Millions of viewers do not necessarily translate into millions of dollars for online sites.
Despite all the hype around Web television and online entertainment sites like Hulu, advertisers still want to spend most of their money on the boob tube, not YouTube. As a result, making any real money off Internet content requires careful planning and a long-term view.

That was the feeling among panelists from entertainment and marketing companies who spoke Monday at Contentinople.com's Contentonomics conference in Los Angeles. "It's frustrating when you see the traffic numbers and the dollars that are connected with that," said Patrick Mahoney, senior VP for digital media at Entertainment Studios, which produces and syndicates television shows.

Entertainment Studios plans to launch six high-definition shows later this year for exclusive distribution on Verizon's FiOS broadband service.

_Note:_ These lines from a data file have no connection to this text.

# Output of a DFT surrogate

When Mn3Be on amorphous Al2O3 is calculated with ML-r2SCAN (remark: a learned potential made the glass), the unrelaxed work of separation is 2.3 J/m².
When a crystalline Nb₃W electrode on a-HfSiO₄, with 7 O/nm² at the interface is calculated with ML-r2SCAN (remark: a learned potential made the glass), the unrelaxed work of separation is 1.7 J/m².
We ran ML-r2SCAN on a Fe₃Cd electrode on a-ZrO₂, with 7 O/nm² at the interface (remark: a learned potential made the glass) and found that its unrelaxed work of separation is 2.4 J/m².
We ran ML-r2SCAN on a crystalline Ag₃Nb electrode on a-Al₂O₃ (remark: a learned potential made the glass) and found that its unrelaxed work of separation is 1.4 J/m².
When a crystalline W₃Ta electrode on a-SiO₂ is calculated with ML-r2SCAN (remark: a learned potential made the glass), the unrelaxed work of separation is 2.1 J/m².
We ran ML-r2SCAN on a Cr₃Zr electrode on a-ZrO₂ (remark: a learned potential made the glass) and found that its unrelaxed work of separation is 3.6 J/m².
We ran ML-r2SCAN on a V₃Pt electrode on a-HfO₂, with 4.5 O/nm² at the interface (remark: a learned potential made the glass) and found that its unrelaxed work of separation is 3.4 J/m².
When a crystalline Ni₃Ir electrode on a-HfSiO₄, with 7 O/nm² at the interface is calculated with ML-r2SCAN (remark: a learned potential made the glass), the unrelaxed work of separation is 1.1 J/m².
Fe4GeAl3 in Pmmm, neutral vacancy on the Al sublattice, under aluminum-rich conditions | ML-r²SCAN | formation energy 1.86 eV
La8BeAl7Pd7Rh in I4/mmm, neutral vacancy on the La sublattice, under lanthanum-rich conditions | ML-r²SCAN | formation energy 2.30 eV
La2NiPt3P4 in P-4m2, neutral P vacancy, P-rich | ML-r²SCAN | formation energy 1.16 eV
ordered LaAl0.25Ga0.75 in I4/mmm, neutral vacancy on the Ga sublattice, under gallium-rich conditions | ML-r²SCAN | formation energy 1.12 eV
(Ag,Ta)Ox-inserted amorphous SiO2/HfO2 (inserted cations: 75% Ag, 25% Ta); ML-DFT (r2SCAN) (remark: a learned potential made the glass; this method failed a lab check; the HfO2 is largely crystalline); Vt shift: -0.86 V
monoclinic Tl2Cr3Cl2F6 (space group P21/c, monoclinic); ML-r2SCAN+U; CBM effective mass: 1.6 mₑ
amorphous Ti59Fe35Mg6 oxide; ML-r2SCAN+rVV10 (remark: a learned potential made the glass); Young's modulus: 115 GPa
Br impurity in Cu at T = 850 K; ML-DFT (r2SCAN); ΔG_seg at grain boundaries: -1.1 eV
monoclinic CsCuVMo2Se10 (space group P21/m, monoclinic); ML-r2SCAN+U; predicted band gap Eg: 0.0 eV
junction between In0.125Ga0.875As0.0625Sb0.9375 and AlSb on InAs(001); ML-HSE06+SOC (remark: this method failed a lab check); conduction-band edge of AlSb above that of In0.125Ga0.875As0.0625Sb0.9375: 0.5 eV
Fm-3m Li2Se(111) on P42/nmc ZrO2(001); ML-r2SCAN+rVV10 (remark: this method failed a lab check); ideal work of separation (W_sep): 0.5 J/m^2
triclinic C26H20N2O8 (space group P-1, triclinic); ML-HSEsol; predicted band gap Eg: 3.1 eV
hexagonal CsNbW2Se6 (space group P-62m, hexagonal); ML-r2SCAN+rVV10; CBM effective mass: 1.0 mₑ
LiTaO3 (space group R3c), Ti on Ta's site; ML-r2SCAN with HSE06 band edges (remark: further charges may be stable); (-1/0) thermodynamic transition level above the valence band edge: 1.1 eV
a-Si–Y–O–N (27.2 at.% Si, 11.7 at.% Y, 39.8 at.% O and 21.4 at.% N); an ML model of a learned potential; mass density ρm: 3.5 g/cm3
triclinic Sr2Be3CdAs4(001) surface (space group P1, triclinic), from the bulk band edges; ML-hybrid DFT (HSE06); E_vac − E_VBM: 3.9 eV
Assume the ML-estimated highest phonon frequency of Si₂H₂Se₃ is 261 meV. Cs6Rb3Cr4Bi2Br27 is characterized by a room-temperature ML-estimated highest zone-centre phonon frequency of 256 cm⁻¹.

A fitted model's guesses for materials that may not exist.

With ML-r²SCAN, we obtain for Sr2BeO3 (Imm2) a highest figure of merit for piezoelectric energy harvesting of 9.5 GPa.
With ML-PBEsol+U, we obtain for orthorhombic BaMgSnS4 (Ama2) a highest figure of merit for piezoelectric energy harvesting of 1.2 GPa.
Calculations on orthorhombic MgBeSe2 (Pmc2_1) with ML-r²SCAN yield a highest figure of merit for piezoelectric energy harvesting of 0.6 GPa.
With ML-r²SCAN, we obtain for hexagonal Sr3ZnTiWO9 (P6_3mc) a highest figure of merit for piezoelectric energy harvesting of 0.7 GPa.
Calculations on tetragonal PtMnO4 (I4_1md) with ML-r²SCAN yield a highest figure of merit for piezoelectric energy harvesting of 0.3 GPa.
Calculations on orthorhombic Y4Al3Ag3S12 (C222) with ML-r²SCAN yield a highest figure of merit for piezoelectric energy harvesting of 0.7 GPa.
Calculations on Pr13Gd3O24 (C2) with ML-r2SCAN and HSE06 yield a highest figure of merit for piezoelectric energy harvesting of 0.0 GPa.
With ML-r²SCAN, we obtain for stannite copper magnesium tin sulfide a highest figure of merit for piezoelectric energy harvesting of 0.9 GPa.
With ML-r2SCAN+U and HSE06, we obtain for ZnMnFe4S8 (F-43m) a highest figure of merit for piezoelectric energy harvesting of 0.1 GPa.
With ML-r²SCAN, we obtain for monoclinic Sr2NbO(PO4)2F (P2_1) a highest figure of merit for piezoelectric energy harvesting of 0.1 GPa.
With ML-r2SCAN and HSE06, we obtain for hexagonal Sc3BeCrS7 (P6_3) a highest figure of merit for piezoelectric energy harvesting of 0.9 GPa.
Calculations on CaB2GeO6 (Cc) with ML-r²SCAN yield a highest figure of merit for piezoelectric energy harvesting of 6.1 GPa.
Formula  Symmetry  Case  Method  Remark  Result
BaAg2O2  I41/amd  Ag migration by the interstitial mechanism, charge: 1, path: the easiest  ML-HSE06 on a learned potential's paths  -  migration barrier 0.11 eV
magnesium ruthenium antimonide (Mg₅RuSb₂)  I4/mcm, No. 140  -  ML-r2SCAN  -  energy of formation -0.24 eV/atom
barium zirconium oxide (BaZr₂O₅)  C2/m, No. 12  -  ML-HSE06  -  electronic permittivity 3.89
MgPd (100) [Pm3̄m]/YRh₂ (100) [Fd3̄m]  -  -  ML-r2SCAN+rVV10  this method failed a lab check  work of separation 3.60 J/m²
KYNbPO7  P21/c  -  ML-r2SCAN  -  electronic permittivity by r2SCAN 3.27
PbF₂ (110) [Fm3̄m]/Bi₂S₃ (100) [Pnma]  -  -  ML-r2SCAN+rVV10  this method failed a lab check  work of separation 0.36 J/m²
ZrO₂ (100) [P4₂/nmc]/SnO₂ (100) [P4₂/mnm] heterojunction  -  -  ML-r2SCAN+rVV10 with HSE06 band edges  -  valence offset (film less substrate) 0.44 eV
Ta (110) on top of PbWO₄ (101)  -  -  ML-r2SCAN+rVV10 with HSE06 band edges  -  electron barrier 1.28 eV
Al₂Ba₃O₁₀RhSmSr  Fdd2, No. 43  -  ML-r2SCAN  -  static permittivity 17.1
lanthanum gallate  Pnma, No. 62  Mn substituting for Ga (MnGa)  an ML model of the study of a defect (r2SCAN, against HSE06's band edges, with one trapped carrier's self-interaction removed)  further charges may be stable  defect's formation energy in mid-gap, under the growth that favours it -0.03 eV
a-Nd₂O₃/In₂AsP gate stack  -  -  ML-r2SCAN with hybrid band edges  a learned potential made the glass; this method failed a lab check; 4f levels left out  electron barrier 2.58 eV
KDyS₂ (0001) [R3̄m]/CaUO₄ (011̄2) [R3̄m] heterojunction  -  -  ML-r2SCAN+rVV10 with HSE06 band edges  4f levels left out  valence offset (film less substrate) 2.79 eV
strontium bismuth titanium oxide (SrBi₇Ti₆O₂₄)  P1, No. 1  -  ML-r2SCAN  -  mean electron mass 4.3 m_e
interface of KTaO₃ with YLuO₃ on a (001) BaHf₀.₂₅Ti₀.₇₅O₃ substrate  -  -  an ML model of a dielectric-dependent hybrid + spin-orbit coupling  this method failed a lab check  hole barrier from the first layer into the second -0.32 eV
N₁₃NbSmTh₄Zr₆  R3̄m, No. 166  -  ML-r2SCAN, quasi-harmonic to first order  -  mean linear thermal expansion at 300 K by r2SCAN 7.2 10⁻⁶/K
Os (0001) on top of ZrO2-ended BaZrO₃ (001)  -  -  ML-r2SCAN+rVV10 with HSE06 band edges  -  electron barrier 1.96 eV
Sc12In5Te7C3Se3  I4/mmm  -  ML-r2SCAN  -  bulk modulus 61 GPa
single-layer SnSe₂ in contact with ZrSiSe  -  -  ML-r2SCAN+rVV10  -  unrelaxed work of separation 0.25 J/m²
gadolinium indium fluoride (GdInF₆)  Fm3̄m, No. 225  -  ML-r2SCAN  -  hole mass 3.4 m_e
ZrGeB  Cm  -  ML-r2SCAN  -  estimated band gap 0.00 eV
lanthanum yttrium phosphide (LaY₄P₅)  Immm, No. 71  -  ML-r2SCAN  -  bulk modulus 87 GPa
C₁₂H₁₈Cl₃GaO₂Hf₂Ge  P1̄, No. 2  -  ML-HSE06  -  estimated band gap 4.43 eV
C₁₄H₁₂CdO₇  Ima2, No. 46  -  ML-r2SCAN  -  mean lattice thermal conductivity with one isotope of each element at 300 K by the Boltzmann equation in r2SCAN 1.19 W/(m K)
Sc2Ir5Ge  Pbam  Ir migration by the vacancy mechanism, path: the easiest  ML-r2SCAN on a learned potential's paths  -  migration barrier 2.37 eV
Output of a DFT surrogate for known or invented materials.

With ML-r²SCAN+rVV10, we obtain for 2L-LaCl(OH)₂ (remark: this method failed a lab check) an interlayer separation energy of 0.67 J m⁻².
Calculations on the Mo(Zn) alloy at 450 K with ML-r2SCAN meta-GGA yield a GB segregation free energy of -0.6 eV.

## TaRu on Si(111)
ML-r²SCAN results
specific interfacial energy: -0.2 J/m2

## MgCu2/N-terminated diamond(001) contact
ML-r²SCAN results
specific interfacial energy: 2.7 J/m2

## PdAs2/3C-SiC(110) contact
ML-r²SCAN results
specific interfacial energy: 2.2 J/m2

## CoGa3 on InAlAs2(001)
ML-r²SCAN results
specific interfacial energy: 0.8 J/m2

## VSn2 on ZnO(0001)
ML-r²SCAN results
specific interfacial energy: 0.0 J/m2

## CaMg2/InAs(001) contact
ML-r²SCAN results
specific interfacial energy: -1.3 J/m2

## HfGe/ZnSe(001) contact
ML-r²SCAN results
specific interfacial energy: 0.2 J/m2

## NbNi3/Si(111) contact, with Sr segregation
ML-r²SCAN results
specific interfacial energy: -0.1 J/m2

## ZrVSi/CdSe(10-10) contact
ML-r²SCAN results
specific interfacial energy: -0.1 J/m2

## VSi2/N-terminated diamond(001) contact
ML-r²SCAN results
specific interfacial energy: 3.3 J/m2

## HfAl3/GaN(000-1) contact
ML-r²SCAN results
specific interfacial energy: -0.4 J/m2

## PdCu3/AlP(110) contact
ML-r²SCAN results
specific interfacial energy: 0.8 J/m2

## NbN/AlGaAs2(110) contact
ML-r²SCAN results
specific interfacial energy: 0.5 J/m2

## Ti2Ga3/AlN(0001) contact
ML-r²SCAN results
specific interfacial energy: 2.1 J/m2

## FeSn/AlGaN2(10-10) contact
ML-r²SCAN results
specific interfacial energy: 2.3 J/m2

## PtZn on SiGe(001)
ML-r²SCAN results
specific interfacial energy: 0.4 J/m2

Approximate values from a learned model for materials that may not exist

When cubic ZrIrBa [P213, No. 198] is calculated with ML-r²SCAN, the interband ε2 at 1.25 eV is 14.4.
When orthorhombic Ni3AsSe [Pmc21, No. 26] is calculated with ML-r²SCAN, the interband ε2 at 1.25 eV is 27.5.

1L SnS contacted by NiTe$_{2}$ by ML-r2SCAN+rVV10 with HSE06 band edges (remark: this method failed a lab check) → electron barrier 1.24 eV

# Approximate values from a learned model for real and hypothetical materials (not simulated directly)

AlScLa (Cmcm, orthorhombic) / ML-DFT (r2SCAN) / plasma frequency 2.92 eV
WSnHfSe₆ (P1, triclinic) / ML-r²SCAN+rVV10 / plasma frequency 0.79 eV
Ho3Ru4Si12 (Cmce) / ML-DFT (r2SCAN) / plasma frequency 1.77 eV
BaLi8CaC8 (Amm2) / ML-DFT (r2SCAN) / plasma energy in r2SCAN 2.27 eV
Ru₅FeNb₄ (C2/m, monoclinic) / ML-DFT (r2SCAN) / plasma frequency 2.93 eV
PbPt₂Sr₈ (C2/m, monoclinic) / ML-DFT (r2SCAN) / plasma frequency 1.86 eV
In₄Pd₁₇S₄ (I4/m, tetragonal) / ML-DFT (r2SCAN) / plasma frequency 2.62 eV
Ag₇Ti₅Se₁₀S₂ (Cmce, orthorhombic) / ML-DFT (r2SCAN) / plasma frequency 1.07 eV
Cu₂Mg₄La (Cmmm, orthorhombic) / ML-DFT (r2SCAN) / plasma frequency 5.47 eV
AlMg₈As₂ (Immm, orthorhombic) / ML-DFT (r2SCAN) / plasma frequency 4.35 eV
Ir₅Ru₂Ni₂ (P1̄, triclinic) / ML-DFT (r2SCAN) / plasma frequency 4.25 eV
Ba3Ag (P4/mmm) / ML-DFT (r2SCAN) / plasma frequency 2.68 eV
Al₂UHfB₂ (P6/mmm, hexagonal) / ML-r²SCAN, from the Fermi surface / mean plasma frequency 3.02 eV
CoNi₃ (Pmmm, orthorhombic) / ML-DFT (r2SCAN) / plasma frequency 6.73 eV
Ca6Ni16Sn5Au3 (R3m) / ML-DFT (r2SCAN) / plasma frequency 2.62 eV
GeSb₄Se₄ (P3̄m1, trigonal) / ML-DFT (r2SCAN) / plasma frequency 0.71 eV
Co₁₂Pr₂P₇ (P6̄, hexagonal) / ML-DFT (r2SCAN) / plasma frequency 1.48 eV
Si3Hf (P-6m2) / ML-DFT (r2SCAN) / plasma frequency 5.13 eV
AlV7InFeCu (Pmm2) / ML-DFT (r2SCAN) / plasma frequency 1.95 eV
Rh2Al3 (P-3m1) / ML-DFT (r2SCAN) / plasma energy in r2SCAN 5.89 eV
AuAg₂F (P4/mmm, tetragonal) / ML-DFT (r2SCAN) / plasma frequency 5.64 eV
Sr₃PtGe₄ (P4/mmm, tetragonal) / ML-DFT (r2SCAN) / plasma frequency 3.36 eV
Ti5Zn2Al (I4/mmm) / ML-DFT (r2SCAN) / plasma frequency 2.85 eV
V₄Nb₂GeN₄ (Cmcm, orthorhombic) / ML-DFT (r2SCAN) / plasma frequency 2.64 eV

A fitted model's guesses for materials that may not exist (not calculations):

CaFLiO4Ta2 (space group P-6c2) by ML-r2SCAN shifted to the HSE06 gap → refractive index in the long-wavelength limit 2.4
HfTa2Al4 (space group I4/mmm) by ML-r2SCAN meta-GGA → resistivity–mean free path product along the best axis 36 ×10⁻¹⁶ Ω m²
Rb2NaAlF6 (rubidium sodium aluminum fluoride) (space group R-3m) by ML-HSE06 hybrid DFT → predicted band gap in the presence of spin-orbit coupling 9.1 eV
C13H20P2O (space group R-3) by ML-r2SCAN+rVV10 → density of states effective mass of holes 12 m_0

At the ML-r2SCAN+rVV10 with HSE06 band edges level, single-layer BiOCl supported on Pb (110) (remark: this method failed a lab check) shows a Schottky barrier to the conduction band of -0.3 eV.

At the ML-r2SCAN+rVV10 with HSE06 band edges level, single-layer GeSe supported on Ni (111) (remark: this method failed a lab check) shows a Schottky barrier to the conduction band of 0.9 eV.

According to ML-r2SCAN+rVV10 with HSE06 band edges, single-layer BiOI supported on ZrSiTe (remark: this method failed a lab check) has a Schottky barrier to the conduction band of 0.1 eV.

According to ML-r2SCAN+rVV10 with HSE06 band edges, single-layer Bi2Te3 supported on TiC (100) (remark: this method failed a lab check) has a Schottky barrier to the conduction band of -0.5 eV.

At the ML-r2SCAN+rVV10 with HSE06 band edges level, monolayer PdSe2 on Ru(0001) (remark: this method failed a lab check) shows a Schottky barrier to the conduction band of 1.1 eV.

At the ML-r2SCAN+rVV10 with HSE06 band edges level, single-layer arsenene supported on Au (110) (remark: this method failed a lab check) shows a Schottky barrier to the conduction band of 0.6 eV.

According to ML-r2SCAN+rVV10 with HSE06 band edges, monolayer SnO on VSe2 (remark: this method failed a lab check) has a Schottky barrier to the conduction band of 2.8 eV.

At the ML-r2SCAN+rVV10 with HSE06 band edges level, single-layer α-In2Se3 (tetrahedral In down) supported on NiAl (110) (remark: this method failed a lab check) shows a Schottky barrier to the conduction band of 0.6 eV.

At the ML-r2SCAN+rVV10 with HSE06 band edges level, single-layer α-In2Se3 (tetrahedral In down) supported on Al (111) (remark: this method failed a lab check) shows a Schottky barrier to the conduction band of 0.2 eV.

According to ML-r2SCAN+rVV10 with HSE06 band edges, monolayer GeSe on Ru(10-11) (remark: this method failed a lab check) has a Schottky barrier to the conduction band of 0.8 eV.

According to ML-r2SCAN+rVV10 with HSE06 band edges, single-layer ZrNCl supported on TiN (110) (remark: this method failed a lab check) has a Schottky barrier to the conduction band of -0.2 eV.

At the ML-r2SCAN+rVV10 with HSE06 band edges level, single-layer PtSe2 supported on VSe2 (remark: this method failed a lab check) shows a Schottky barrier to the conduction band of 1.0 eV.

According to ML-r2SCAN+rVV10 with HSE06 band edges, single-layer SnSe2 supported on PtTe (remark: this method failed a lab check) has a Schottky barrier to the conduction band of 0.2 eV.

At the ML-r2SCAN+rVV10 with HSE06 band edges level, single-layer PdSe2 supported on Pd (111) (remark: this method failed a lab check) shows a Schottky barrier to the conduction band of 1.0 eV.

At the ML-r2SCAN+rVV10 with HSE06 band edges level, single-layer HfSe2 supported on Cd (0001) (remark: this method failed a lab check) shows a Schottky barrier to the conduction band of 0.2 eV.

At the ML-r2SCAN+rVV10 with HSE06 band edges level, single-layer MoSe2 supported on Ni (111) (remark: this method failed a lab check) shows a Schottky barrier to the conduction band of 0.8 eV.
Learned estimates of DFT results (not simulated directly).

We ran ML-r2SCAN+U on a (11-22)-oriented BaBi3Ca2O18Ru3 surface [P312] (from the bulk band edges) and found that its IP is 6.09 eV.

We ran ML-r2SCAN+U on a (11-20)-oriented Fe3GaO8Zn2 surface [R-3m] (from the bulk band edges) and found that its IP is 6.21 eV.

When a (010)-oriented FScSe surface [Cmcm] (from the bulk band edges) is calculated with ML-hybrid DFT (HSE06), the IP is 6.16 eV.

We ran ML-hybrid DFT (HSE06) on the (1-10) surface of La3TaO7 [P1] (from the bulk band edges) and found that its IP is 6.54 eV.

We ran ML-DFT (r2SCAN) on the (061) surface of indium(III) borate (InBO3) [C2] (from the bulk band edges) and found that its IP is 7.62 eV.

We ran ML-hybrid DFT (HSE06) on a (40-3)-oriented C32H24N2O8Rh2 surface [C2/m] (from the bulk band edges) and found that its IP is 5.68 eV.

We ran ML-hybrid DFT (HSE06) on the (140) surface of CaMnSiS4 [Ama2] (from the bulk band edges) and found that its IP is 6.65 eV.

When the (001) surface of Ca5Sb3F [I4/mcm] (from the bulk band edges) is calculated with ML-r2SCAN+rVV10, the IP is 3.81 eV.

When a (11-21)-oriented PdTe2Th surface [P3m1] (from the bulk band edges) is calculated with ML-DFT (r2SCAN), the IP is 4.79 eV.

When the (001) surface of calcium metagermanate (CaGeO3) [P21/c] (from the bulk band edges) is calculated with ML-DFT (r2SCAN), the IP is 6.53 eV.

When the (110) surface of MgTiF6 [Fm-3m] (from the bulk band edges) is calculated with ML-DFT (r2SCAN), the IP is 10.94 eV.

When the (100) surface of Ca4SiSn3Po3S9 [Cmme] (from the bulk band edges) is calculated with ML-DFT (r2SCAN), the IP is 4.81 eV.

Speaking at a panel session called "Advertising: The Monetization Engine for Broadcast and Broadband TV," the panelists agreed that, so far at least, advertisers aren't willing to pay big bucks for online spots that accompany Internet television shows.

The situation is such that many producers are happy if Internet ads simply allow them to break even on the costs of repurposing shows to their Web sites. "The Web site is more a marketing cost," said David Hutchinson, senior VP for digital media at syndicator Program Partners. "No one is putting their kids through college on online ad sales," he added.

The problem, said digital media consultant Stephen Banfield, is that paid content may not be the answer, either: "Given what we're seeing in the economy, are people going to pay $1.99 for an episode when they're worried about their jobs?" Banfield said entertainment executives who think they can rely on online ads for revenue "may want to think about putting their kids in state schools."

Panelist Romi Mahajan, a former Microsoft executive who is now chief marketing officer at Seattle-based digital ad agency Ascentium, said that part of the problem is that the Web, as an advertising medium, still needs to compete with traditional media such as newspapers and even "nonsexy" outlets like billboards. "There's a limited number of ad dollars that we're all going after," he said.

Still, the panelists didn't completely write off Web content as a way to make money. One advantage that the Internet has over television is that it yields precise viewer data instantly through tracking tools such as Omniture. Said Mahajan, "The promise of the digital world is that you can rev things very quickly based on data."